Lorelei of old had power. Sailors feared her song. They knew they might lose control, because she had it. She had the power to dash them upon her rock. I died and rose anew, named Lorelei. I took my power back. And yet…
I had a dream the other night that I saw my old self. My beaten-down, passive self. Her eyes were glazed and her shoulders were slumped. She was barely even there. I saw her, and knew she still lives inside me.
Can both be true? Can I have completely remade myself into a strong, independent woman who takes care of herself, with a zest for life, while still harboring that tired, sad soul inside of me?
I wrote the previous line two days ago, and didn’t know how to continue. I started wondering what I was even trying to say, started doubting my ability to write a coherent piece, started doubting whether I would ever really be as strong and confident as I would like to be. As I’ve said before, healing isn’t linear.

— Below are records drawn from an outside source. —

rhombohedral ScAlO3 (scandium aluminate) in R3c, -3.6% uniaxial strain along [0001] / rigid-ion Morse (force field) / strain-induced change in total energy: 10.56 meV/atom / stress along the uniaxial loading direction (positive for tension): -9.335 GPa
HfVO4 in Pc, +1% biaxial strain in the (001) plane / PET-OMat-S (machine-learned potential) / strain-induced change in total energy: 2.380 meV/atom / average in-plane normal stress (+ tensile, − compressive): 3.481 GPa
orthorhombic PbSnSTe in Pmmn, +2.4% uniaxial strain along [001], other dimensions held / DFT (PBE) (remark: doubtful) / strain-induced change in total energy: 3.350 meV/atom
tetragonal Zr2TiSiO8 in I-4m2, -1% biaxial strain in the (001) plane / rigid-ion Morse (force field) / strain-induced change in total energy: 3.772 meV/atom / average in-plane normal stress (+ tensile, − compressive): -5.281 GPa
trigonal Ga4TeSe3 in P3m1, +2.25% uniaxial strain along [11-20] / DFT (LDA) / strain-induced change in total energy: 3.220 meV/atom / stress along the uniaxial loading direction (positive for tension): 1.805 GPa
BaPbSn2O6 in P4/mmm, -1.6% uniaxial strain along [110] / DFT (PBEsol) / strain-induced change in total energy: 2.669 meV/atom / stress along the uniaxial loading direction (positive for tension): -3.765 GPa
tetragonal BaSrHf2O6 in P4/mmm, -0.8% uniaxial strain along [100] / CHGNet 0.3.0+D3(BJ) (machine-learned potential) / strain-induced change in total energy: 0.835 meV/atom / stress along the uniaxial loading direction (positive for tension): -2.300 GPa
Cd4S2SeTe in R3m, +1% biaxial strain in the (0001) plane / Stillinger-Weber (force field) / strain-induced change in total energy: 1.873 meV/atom / average in-plane normal stress (+ tensile, − compressive): 1.053 GPa
Cd4HgSe5 in P3m1, +2.4% biaxial strain in the (0001) plane, other dimensions held / DFT (r2SCAN) / strain-induced change in total energy: 10.65 meV/atom / average in-plane normal stress (+ tensile, − compressive): 2.525 GPa
cubic Hf3NbO8 in Pm-3m, +1.5% biaxial strain in the (001) plane / PET-OMat-S (machine-learned potential) / strain-induced change in total energy: 8.385 meV/atom / average in-plane normal stress (+ tensile, − compressive): 8.062 GPa
orthorhombic MgCdHg2Te4 in Pmm2, -1.5% uniaxial strain along [001] / DFT (PBE) / strain-induced change in total energy: 0.558 meV/atom / stress along the uniaxial loading direction (positive for tension): -0.310 GPa
rhombohedral In4P2AsSb in R3m, -0.8% biaxial strain in the (0001) plane / GFN1-xTB (tight binding) / strain-induced change in total energy: 1.066 meV/atom / average in-plane normal stress (+ tensile, − compressive): -0.730 GPa
BaSbCl in Cc, +1.5% uniaxial strain along [010], other dimensions held / DFT (PBEsol) (remark: doubtful: a control may not isolate what it is meant to, or may not be quite as described) / strain-induced change in total energy: 1.577 meV/atom / stress along the uniaxial loading direction (positive for tension): 0.329 GPa
SrZrTe6, isolated sheet, +2.4% biaxial strain in its plane / MACE-MPA-0 (machine-learned potential) / strain-induced change in total energy: 11.41 meV/atom / mean in-plane 2D stress (positive = tensile): 3.036 N/m
Sn2SSe3 in Pm, +0.8% uniaxial strain along [001] / PET-OMAD-S+D3(BJ) (machine-learned potential) / strain-induced change in total energy: 0.351 meV/atom / stress along the uniaxial loading direction (positive for tension): 0.639 GPa
vacancy-ordered double perovskite rubidium hexabromostannate in Fm-3m, -0.5% biaxial strain in the (110) plane / DFT (PBE) / strain-induced change in total energy: 0.124 meV/atom / average in-plane normal stress (+ tensile, − compressive): -0.089 GPa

Having given it some thought, the answer to my question is yes. After all, it’s not like I vaporized my past self. And people are complicated. We contain multitudes. It is natural to ebb and flow, for some traits to fluctuate in how dominant they are in us.
Obviously it’s been too long since I listened to Megan Thee Stallion’s Anxiety. Bad bitches have bad days, too.
I can have days where I feel weak, overly passive, and weepy. And I can come back from being that way, back to my new resting point.
How do I do that? What helps me bounce back to where I want to be?
It helps to know that feelings are temporary. It’s natural to feel sad, tired, or weak at times. There’s no cause for concern that I feel that way sometimes. The only reason I should worry about it is if I’m feeling that way most of the time. That would indicate something was wrong. But that’s not the case for me anymore. By and large, I feel joyful and strong. I feel at peace with myself. So when I have breaks from that, I should rest in the knowledge that they’ll be temporary. I don’t have to get anxious about it.
I also don’t have to beat myself up about it. I still have moments of being hard on myself, but for the most part I’ve stopped talking to myself that way. I’ve learned that being kind to myself is the key to loving myself, so I’m not giving up on that any time soon. Besides, beating yourself up for acting a certain way only (ironically) reinforces that that is how you act, which makes you more likely to act that way, which eventually ingrains that behavior into habit.
It also helps to have a “Positive Self Image” playlist, which includes songs like Anxiety on it. 🙂I have found that whatever mindset I want to cultivate, it’s helpful to have a playlist that concentrates on that. Not feeling lovey dovey enough toward my partner? Listen to my Love playlist. Exercising? Listen to my “Pump Up” playlist. The “Positive Self Image” playlist definitely gets the most time blasting in my car, though.
I am Lorelei, and I sing words of power.